◆ **Problem to work on**
Using the text on the operant conditioning chamber and its stimuli, answer the following in full sentences.
(a) How far above the chamber floor was the bottom edge of the viewing window?
(b) What was played as a masking noise throughout the experimental sessions?
(c) By what distance were the centers of the stimuli separated?

◆ **Text section**
Tests were conducted in a custom-built, operant conditioning chamber with internal dimensions of 46 cm long × 60 cm wide × 60 cm high. The monitor, touchscreen, computer, interface, house light, and feeder light were the same models as those used for the pigeon chamber. All stimuli were presented on a monitor, visible through a 27.4 cm × 20.4 cm viewing window in the middle of the front panel. The bottom edge of the viewing window was 18 cm above the chamber floor. A house light was located in the ceiling and illuminated during trials. A 7 cm × 7 cm aperture was positioned 9 cm below the center of the bottom edge of the viewing window and 2 cm above the chamber floor. A pellet dispenser (ENV-203-1000, MED-Associates) positioned outside the chamber delivered dry dog pellets (approximately 0.45 g) into the aperture through a vinyl tube. A feeder light situated in the aperture signaled food availability and also served as the conditional reinforcer. Throughout the experimental sessions, 75-dB white noise was played as a masking noise.

Stimuli

The stimulus display consisted of one target and three identical distractors (Fig. 1). In the no-context displays, the target and distractors were the positively and negatively inclined line slopes. The positive slopes were inclined 45, 56.25, 67.50, 78.75, and 90° from horizontal. The inclination of the negative slopes differed 90° in a clockwise direction from those of the positive slopes. In the context displays, identical L-shaped or U-shaped contexts were added to both the positive and the negative slopes. The size of the stimuli was 3.0 × 3.0 cm, and the centers of the stimuli were separated by 9.0 cm.

◆ **Source material**
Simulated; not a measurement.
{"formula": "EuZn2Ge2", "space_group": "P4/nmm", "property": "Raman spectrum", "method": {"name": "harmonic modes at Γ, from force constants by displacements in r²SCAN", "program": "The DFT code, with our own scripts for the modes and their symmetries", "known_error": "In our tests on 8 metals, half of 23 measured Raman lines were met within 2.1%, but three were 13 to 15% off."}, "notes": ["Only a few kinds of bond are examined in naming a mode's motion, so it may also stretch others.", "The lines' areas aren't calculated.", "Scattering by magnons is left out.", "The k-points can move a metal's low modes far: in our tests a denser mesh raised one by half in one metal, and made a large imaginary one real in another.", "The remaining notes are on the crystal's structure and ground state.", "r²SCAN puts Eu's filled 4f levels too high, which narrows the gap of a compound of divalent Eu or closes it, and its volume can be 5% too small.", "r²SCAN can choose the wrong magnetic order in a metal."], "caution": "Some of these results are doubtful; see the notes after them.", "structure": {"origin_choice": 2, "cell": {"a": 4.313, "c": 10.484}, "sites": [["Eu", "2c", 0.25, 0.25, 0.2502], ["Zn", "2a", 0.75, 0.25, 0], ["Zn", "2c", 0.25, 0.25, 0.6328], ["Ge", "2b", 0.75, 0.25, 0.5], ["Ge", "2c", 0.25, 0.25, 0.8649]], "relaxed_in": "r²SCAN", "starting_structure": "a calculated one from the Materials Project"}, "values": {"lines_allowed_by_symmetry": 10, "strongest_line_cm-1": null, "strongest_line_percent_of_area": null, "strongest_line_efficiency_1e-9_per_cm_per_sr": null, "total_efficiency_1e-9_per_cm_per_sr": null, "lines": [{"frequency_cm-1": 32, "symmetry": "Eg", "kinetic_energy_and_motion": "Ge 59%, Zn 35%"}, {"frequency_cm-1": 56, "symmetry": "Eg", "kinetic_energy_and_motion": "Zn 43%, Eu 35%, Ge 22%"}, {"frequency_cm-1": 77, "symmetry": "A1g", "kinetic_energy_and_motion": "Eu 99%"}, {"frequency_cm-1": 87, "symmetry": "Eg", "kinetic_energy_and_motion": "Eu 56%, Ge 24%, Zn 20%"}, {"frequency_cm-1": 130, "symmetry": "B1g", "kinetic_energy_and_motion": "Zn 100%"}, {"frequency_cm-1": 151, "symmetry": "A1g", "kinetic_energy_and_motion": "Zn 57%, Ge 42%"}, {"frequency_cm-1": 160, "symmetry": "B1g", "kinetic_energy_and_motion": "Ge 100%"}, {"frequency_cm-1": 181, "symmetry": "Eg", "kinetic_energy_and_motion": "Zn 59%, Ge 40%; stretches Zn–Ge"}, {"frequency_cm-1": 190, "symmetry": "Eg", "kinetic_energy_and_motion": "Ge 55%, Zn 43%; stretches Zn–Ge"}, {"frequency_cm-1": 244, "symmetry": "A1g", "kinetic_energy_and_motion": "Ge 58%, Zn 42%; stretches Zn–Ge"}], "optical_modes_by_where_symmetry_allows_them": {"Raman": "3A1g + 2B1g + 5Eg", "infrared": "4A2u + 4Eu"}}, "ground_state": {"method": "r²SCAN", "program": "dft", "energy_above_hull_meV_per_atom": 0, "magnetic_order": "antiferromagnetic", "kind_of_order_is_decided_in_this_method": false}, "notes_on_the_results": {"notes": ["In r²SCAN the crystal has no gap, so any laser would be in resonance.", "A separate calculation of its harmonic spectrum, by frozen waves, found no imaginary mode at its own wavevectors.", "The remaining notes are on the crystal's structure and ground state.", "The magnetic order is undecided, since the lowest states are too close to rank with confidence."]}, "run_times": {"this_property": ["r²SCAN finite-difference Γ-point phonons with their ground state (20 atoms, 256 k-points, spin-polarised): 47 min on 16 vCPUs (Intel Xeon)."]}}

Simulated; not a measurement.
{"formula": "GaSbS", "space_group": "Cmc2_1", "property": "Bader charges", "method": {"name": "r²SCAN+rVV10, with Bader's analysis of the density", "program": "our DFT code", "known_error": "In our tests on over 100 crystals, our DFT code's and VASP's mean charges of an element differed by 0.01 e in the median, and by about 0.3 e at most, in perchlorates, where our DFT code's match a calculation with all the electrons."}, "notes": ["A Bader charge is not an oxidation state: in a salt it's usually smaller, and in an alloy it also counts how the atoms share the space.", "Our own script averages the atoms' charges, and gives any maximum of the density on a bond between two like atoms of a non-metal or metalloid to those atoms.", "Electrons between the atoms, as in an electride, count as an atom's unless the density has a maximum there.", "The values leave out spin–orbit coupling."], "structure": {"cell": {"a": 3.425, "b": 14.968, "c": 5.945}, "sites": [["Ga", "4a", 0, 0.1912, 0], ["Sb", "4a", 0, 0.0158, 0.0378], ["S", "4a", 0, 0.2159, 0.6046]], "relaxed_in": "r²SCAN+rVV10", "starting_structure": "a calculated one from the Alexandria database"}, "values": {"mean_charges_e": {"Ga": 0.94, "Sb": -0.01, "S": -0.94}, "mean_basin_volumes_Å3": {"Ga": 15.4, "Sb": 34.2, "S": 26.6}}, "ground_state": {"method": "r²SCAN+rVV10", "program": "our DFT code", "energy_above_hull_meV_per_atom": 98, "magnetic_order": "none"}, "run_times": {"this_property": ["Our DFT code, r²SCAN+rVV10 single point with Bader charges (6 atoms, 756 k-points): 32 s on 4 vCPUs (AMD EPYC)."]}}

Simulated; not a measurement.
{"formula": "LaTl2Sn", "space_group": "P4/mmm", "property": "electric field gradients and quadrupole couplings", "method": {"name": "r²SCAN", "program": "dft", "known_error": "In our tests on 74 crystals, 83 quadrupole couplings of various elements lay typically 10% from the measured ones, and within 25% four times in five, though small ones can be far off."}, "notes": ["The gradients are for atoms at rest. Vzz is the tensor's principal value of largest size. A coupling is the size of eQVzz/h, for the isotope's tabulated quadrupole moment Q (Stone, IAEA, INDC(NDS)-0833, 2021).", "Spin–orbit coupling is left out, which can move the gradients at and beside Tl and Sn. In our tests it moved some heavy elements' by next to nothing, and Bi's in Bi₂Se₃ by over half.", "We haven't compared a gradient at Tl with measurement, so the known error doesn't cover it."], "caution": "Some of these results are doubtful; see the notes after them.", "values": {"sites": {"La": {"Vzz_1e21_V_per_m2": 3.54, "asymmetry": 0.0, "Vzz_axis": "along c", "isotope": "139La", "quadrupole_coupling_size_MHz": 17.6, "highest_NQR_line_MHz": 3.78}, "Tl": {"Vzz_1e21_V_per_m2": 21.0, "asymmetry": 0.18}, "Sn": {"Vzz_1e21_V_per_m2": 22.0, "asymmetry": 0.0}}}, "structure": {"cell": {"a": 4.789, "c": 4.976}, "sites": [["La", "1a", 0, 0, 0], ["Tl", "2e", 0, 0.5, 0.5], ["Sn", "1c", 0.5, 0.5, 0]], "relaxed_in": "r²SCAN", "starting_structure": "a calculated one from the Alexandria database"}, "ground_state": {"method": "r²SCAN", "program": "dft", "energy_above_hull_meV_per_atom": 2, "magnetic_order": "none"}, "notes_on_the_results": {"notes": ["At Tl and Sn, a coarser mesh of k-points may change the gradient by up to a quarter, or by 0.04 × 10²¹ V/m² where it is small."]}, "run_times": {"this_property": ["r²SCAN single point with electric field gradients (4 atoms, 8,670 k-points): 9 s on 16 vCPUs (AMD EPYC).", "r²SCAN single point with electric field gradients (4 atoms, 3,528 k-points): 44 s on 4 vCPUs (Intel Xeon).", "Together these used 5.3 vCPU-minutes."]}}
==
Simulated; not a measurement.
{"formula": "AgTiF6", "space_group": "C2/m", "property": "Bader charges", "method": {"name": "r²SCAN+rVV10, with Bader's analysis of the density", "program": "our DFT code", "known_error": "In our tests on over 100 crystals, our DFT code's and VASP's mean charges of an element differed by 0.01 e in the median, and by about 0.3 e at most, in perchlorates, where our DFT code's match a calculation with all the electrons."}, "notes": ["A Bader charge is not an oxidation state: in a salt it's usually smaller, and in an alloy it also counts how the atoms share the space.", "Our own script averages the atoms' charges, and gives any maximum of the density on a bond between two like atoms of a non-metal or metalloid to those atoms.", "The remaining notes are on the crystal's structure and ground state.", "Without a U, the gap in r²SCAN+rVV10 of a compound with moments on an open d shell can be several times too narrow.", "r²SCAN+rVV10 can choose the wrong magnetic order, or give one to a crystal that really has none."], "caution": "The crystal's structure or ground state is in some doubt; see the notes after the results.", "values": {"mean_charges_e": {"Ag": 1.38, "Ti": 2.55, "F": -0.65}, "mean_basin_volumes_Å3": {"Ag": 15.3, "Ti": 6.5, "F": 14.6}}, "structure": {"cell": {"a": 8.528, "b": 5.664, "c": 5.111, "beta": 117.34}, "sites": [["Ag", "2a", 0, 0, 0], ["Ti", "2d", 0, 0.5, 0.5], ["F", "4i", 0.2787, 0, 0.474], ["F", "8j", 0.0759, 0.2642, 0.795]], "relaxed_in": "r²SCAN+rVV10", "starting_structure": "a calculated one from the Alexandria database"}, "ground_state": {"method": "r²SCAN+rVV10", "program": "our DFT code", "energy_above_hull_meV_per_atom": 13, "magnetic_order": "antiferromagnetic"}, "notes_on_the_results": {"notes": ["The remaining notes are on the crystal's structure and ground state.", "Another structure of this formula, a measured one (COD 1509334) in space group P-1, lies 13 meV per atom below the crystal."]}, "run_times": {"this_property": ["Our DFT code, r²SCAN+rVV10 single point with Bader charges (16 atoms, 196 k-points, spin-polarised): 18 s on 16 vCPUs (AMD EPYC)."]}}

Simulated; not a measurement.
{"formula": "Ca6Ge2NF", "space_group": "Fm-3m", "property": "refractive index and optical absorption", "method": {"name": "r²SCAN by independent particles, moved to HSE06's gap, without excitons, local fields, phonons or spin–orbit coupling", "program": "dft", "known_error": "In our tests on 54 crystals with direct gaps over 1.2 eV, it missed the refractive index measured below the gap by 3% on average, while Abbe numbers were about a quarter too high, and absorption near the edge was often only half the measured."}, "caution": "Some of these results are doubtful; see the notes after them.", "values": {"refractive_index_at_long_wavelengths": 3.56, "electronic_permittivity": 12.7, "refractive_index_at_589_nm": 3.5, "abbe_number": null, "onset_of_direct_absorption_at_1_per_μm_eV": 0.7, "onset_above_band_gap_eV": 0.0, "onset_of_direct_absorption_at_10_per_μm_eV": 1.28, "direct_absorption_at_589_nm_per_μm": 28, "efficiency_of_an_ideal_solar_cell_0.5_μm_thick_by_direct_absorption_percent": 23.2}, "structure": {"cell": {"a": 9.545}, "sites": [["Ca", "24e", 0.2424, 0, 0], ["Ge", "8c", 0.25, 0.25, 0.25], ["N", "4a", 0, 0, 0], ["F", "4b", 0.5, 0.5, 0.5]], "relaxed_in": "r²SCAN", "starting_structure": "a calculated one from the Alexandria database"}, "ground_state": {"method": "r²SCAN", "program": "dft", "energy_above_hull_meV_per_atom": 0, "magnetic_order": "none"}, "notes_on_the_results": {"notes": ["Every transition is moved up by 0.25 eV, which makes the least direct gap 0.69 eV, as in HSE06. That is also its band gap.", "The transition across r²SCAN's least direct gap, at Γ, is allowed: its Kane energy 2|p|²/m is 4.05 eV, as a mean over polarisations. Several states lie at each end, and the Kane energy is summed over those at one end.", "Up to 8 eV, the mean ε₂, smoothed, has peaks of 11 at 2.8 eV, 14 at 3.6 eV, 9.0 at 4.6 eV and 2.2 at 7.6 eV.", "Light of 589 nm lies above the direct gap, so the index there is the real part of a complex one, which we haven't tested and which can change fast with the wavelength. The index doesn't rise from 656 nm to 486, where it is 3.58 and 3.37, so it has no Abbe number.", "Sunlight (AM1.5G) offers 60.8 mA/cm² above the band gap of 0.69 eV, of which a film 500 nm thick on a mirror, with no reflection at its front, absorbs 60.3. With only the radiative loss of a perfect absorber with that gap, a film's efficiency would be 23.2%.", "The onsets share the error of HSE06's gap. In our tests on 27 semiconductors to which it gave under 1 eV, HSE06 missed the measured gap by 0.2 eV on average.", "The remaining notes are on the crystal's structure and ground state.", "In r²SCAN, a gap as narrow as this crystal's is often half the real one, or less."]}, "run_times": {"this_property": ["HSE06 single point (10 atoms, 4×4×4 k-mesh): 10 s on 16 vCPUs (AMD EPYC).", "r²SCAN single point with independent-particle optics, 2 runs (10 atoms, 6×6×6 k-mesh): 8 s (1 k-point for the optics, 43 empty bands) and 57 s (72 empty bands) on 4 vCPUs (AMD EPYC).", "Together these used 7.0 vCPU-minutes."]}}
==
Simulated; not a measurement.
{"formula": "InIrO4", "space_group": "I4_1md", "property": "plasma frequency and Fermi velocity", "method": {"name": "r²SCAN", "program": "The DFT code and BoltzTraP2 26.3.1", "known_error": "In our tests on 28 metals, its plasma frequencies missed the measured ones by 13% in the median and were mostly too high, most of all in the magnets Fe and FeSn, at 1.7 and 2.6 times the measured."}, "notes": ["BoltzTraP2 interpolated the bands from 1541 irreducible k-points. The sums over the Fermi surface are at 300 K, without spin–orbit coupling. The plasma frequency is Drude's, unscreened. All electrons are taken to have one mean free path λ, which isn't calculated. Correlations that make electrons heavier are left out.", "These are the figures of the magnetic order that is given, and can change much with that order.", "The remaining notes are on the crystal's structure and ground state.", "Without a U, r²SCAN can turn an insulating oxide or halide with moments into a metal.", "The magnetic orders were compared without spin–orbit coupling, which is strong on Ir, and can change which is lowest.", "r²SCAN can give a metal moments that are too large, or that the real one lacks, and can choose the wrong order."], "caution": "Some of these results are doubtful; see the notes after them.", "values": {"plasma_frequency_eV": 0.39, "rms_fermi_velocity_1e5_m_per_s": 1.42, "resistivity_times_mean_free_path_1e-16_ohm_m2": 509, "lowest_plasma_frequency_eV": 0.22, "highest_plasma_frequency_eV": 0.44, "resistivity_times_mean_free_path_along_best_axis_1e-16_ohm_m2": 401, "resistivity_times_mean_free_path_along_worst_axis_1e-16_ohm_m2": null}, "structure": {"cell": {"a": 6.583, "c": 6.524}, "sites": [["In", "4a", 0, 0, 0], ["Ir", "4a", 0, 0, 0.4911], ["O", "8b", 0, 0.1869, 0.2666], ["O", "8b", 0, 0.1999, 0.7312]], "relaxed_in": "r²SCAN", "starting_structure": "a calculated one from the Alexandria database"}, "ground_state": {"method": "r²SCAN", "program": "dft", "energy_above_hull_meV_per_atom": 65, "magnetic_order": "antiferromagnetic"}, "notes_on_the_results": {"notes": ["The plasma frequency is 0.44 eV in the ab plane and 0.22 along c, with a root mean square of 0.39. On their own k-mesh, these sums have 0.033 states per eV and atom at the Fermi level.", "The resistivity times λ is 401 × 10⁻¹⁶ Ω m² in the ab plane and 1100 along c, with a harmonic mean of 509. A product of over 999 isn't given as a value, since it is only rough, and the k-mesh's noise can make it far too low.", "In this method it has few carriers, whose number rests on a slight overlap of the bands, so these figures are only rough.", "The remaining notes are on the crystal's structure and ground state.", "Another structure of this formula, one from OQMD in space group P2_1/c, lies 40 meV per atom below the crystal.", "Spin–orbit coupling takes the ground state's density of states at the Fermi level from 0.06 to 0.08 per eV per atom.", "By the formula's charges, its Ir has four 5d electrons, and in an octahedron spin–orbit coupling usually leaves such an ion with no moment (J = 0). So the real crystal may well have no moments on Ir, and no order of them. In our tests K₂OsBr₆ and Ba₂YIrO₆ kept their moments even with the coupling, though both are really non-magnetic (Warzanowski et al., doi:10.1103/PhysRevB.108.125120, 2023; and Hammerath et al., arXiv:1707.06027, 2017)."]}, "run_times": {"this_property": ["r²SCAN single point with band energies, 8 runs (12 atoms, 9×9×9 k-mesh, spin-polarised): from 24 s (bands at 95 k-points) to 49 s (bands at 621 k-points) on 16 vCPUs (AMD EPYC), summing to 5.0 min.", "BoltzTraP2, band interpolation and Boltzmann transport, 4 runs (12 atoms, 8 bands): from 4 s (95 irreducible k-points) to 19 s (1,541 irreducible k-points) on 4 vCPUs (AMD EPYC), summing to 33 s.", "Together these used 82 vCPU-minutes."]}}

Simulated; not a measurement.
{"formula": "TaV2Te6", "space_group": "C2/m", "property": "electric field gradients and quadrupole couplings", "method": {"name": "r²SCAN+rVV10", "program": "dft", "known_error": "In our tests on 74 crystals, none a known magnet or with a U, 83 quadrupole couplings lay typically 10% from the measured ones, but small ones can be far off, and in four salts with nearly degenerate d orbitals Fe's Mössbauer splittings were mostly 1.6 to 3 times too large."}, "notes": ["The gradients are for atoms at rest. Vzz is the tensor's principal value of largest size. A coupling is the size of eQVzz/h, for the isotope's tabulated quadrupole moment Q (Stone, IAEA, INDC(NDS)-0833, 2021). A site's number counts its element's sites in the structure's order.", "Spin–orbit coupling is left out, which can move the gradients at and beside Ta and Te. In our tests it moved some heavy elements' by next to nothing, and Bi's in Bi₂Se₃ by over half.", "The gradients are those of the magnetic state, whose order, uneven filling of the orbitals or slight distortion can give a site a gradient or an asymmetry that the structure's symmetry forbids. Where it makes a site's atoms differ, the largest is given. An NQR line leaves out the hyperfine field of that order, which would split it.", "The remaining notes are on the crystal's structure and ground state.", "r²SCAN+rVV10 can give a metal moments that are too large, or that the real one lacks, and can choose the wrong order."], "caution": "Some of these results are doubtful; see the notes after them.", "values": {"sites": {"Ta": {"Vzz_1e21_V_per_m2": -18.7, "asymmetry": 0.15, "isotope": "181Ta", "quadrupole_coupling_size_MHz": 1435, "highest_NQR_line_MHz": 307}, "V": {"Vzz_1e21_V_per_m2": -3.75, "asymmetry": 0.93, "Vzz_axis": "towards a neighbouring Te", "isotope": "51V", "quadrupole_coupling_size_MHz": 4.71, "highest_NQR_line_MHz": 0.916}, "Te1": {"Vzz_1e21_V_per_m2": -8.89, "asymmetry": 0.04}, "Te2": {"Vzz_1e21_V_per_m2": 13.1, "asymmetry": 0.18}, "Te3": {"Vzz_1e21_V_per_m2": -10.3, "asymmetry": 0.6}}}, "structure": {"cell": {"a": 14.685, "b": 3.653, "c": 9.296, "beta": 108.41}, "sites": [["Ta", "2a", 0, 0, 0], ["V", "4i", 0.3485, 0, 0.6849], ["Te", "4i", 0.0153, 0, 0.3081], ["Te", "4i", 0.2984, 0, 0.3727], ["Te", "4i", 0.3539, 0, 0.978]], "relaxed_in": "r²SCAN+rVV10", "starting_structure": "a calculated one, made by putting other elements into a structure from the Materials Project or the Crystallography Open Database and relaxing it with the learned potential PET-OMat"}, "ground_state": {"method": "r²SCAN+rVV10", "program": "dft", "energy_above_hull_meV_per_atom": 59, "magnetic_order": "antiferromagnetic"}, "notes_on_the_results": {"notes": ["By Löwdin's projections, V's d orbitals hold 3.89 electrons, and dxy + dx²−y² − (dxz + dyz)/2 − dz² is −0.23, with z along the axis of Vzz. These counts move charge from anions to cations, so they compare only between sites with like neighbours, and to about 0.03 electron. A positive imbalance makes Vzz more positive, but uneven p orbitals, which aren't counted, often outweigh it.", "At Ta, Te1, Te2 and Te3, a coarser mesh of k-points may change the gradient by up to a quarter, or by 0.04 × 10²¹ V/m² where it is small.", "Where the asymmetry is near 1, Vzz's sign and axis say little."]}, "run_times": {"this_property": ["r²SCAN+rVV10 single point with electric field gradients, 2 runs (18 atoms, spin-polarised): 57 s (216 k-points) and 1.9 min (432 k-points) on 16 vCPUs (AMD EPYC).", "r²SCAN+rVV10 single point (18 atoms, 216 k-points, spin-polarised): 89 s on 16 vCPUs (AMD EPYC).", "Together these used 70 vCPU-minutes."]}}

◆ **Task solution**
(a) The bottom edge of the viewing window was 18 cm above the chamber floor.
(b) White noise at 75 dB was played as a masking noise.
(c) The centers of the stimuli were separated by 9.0 cm.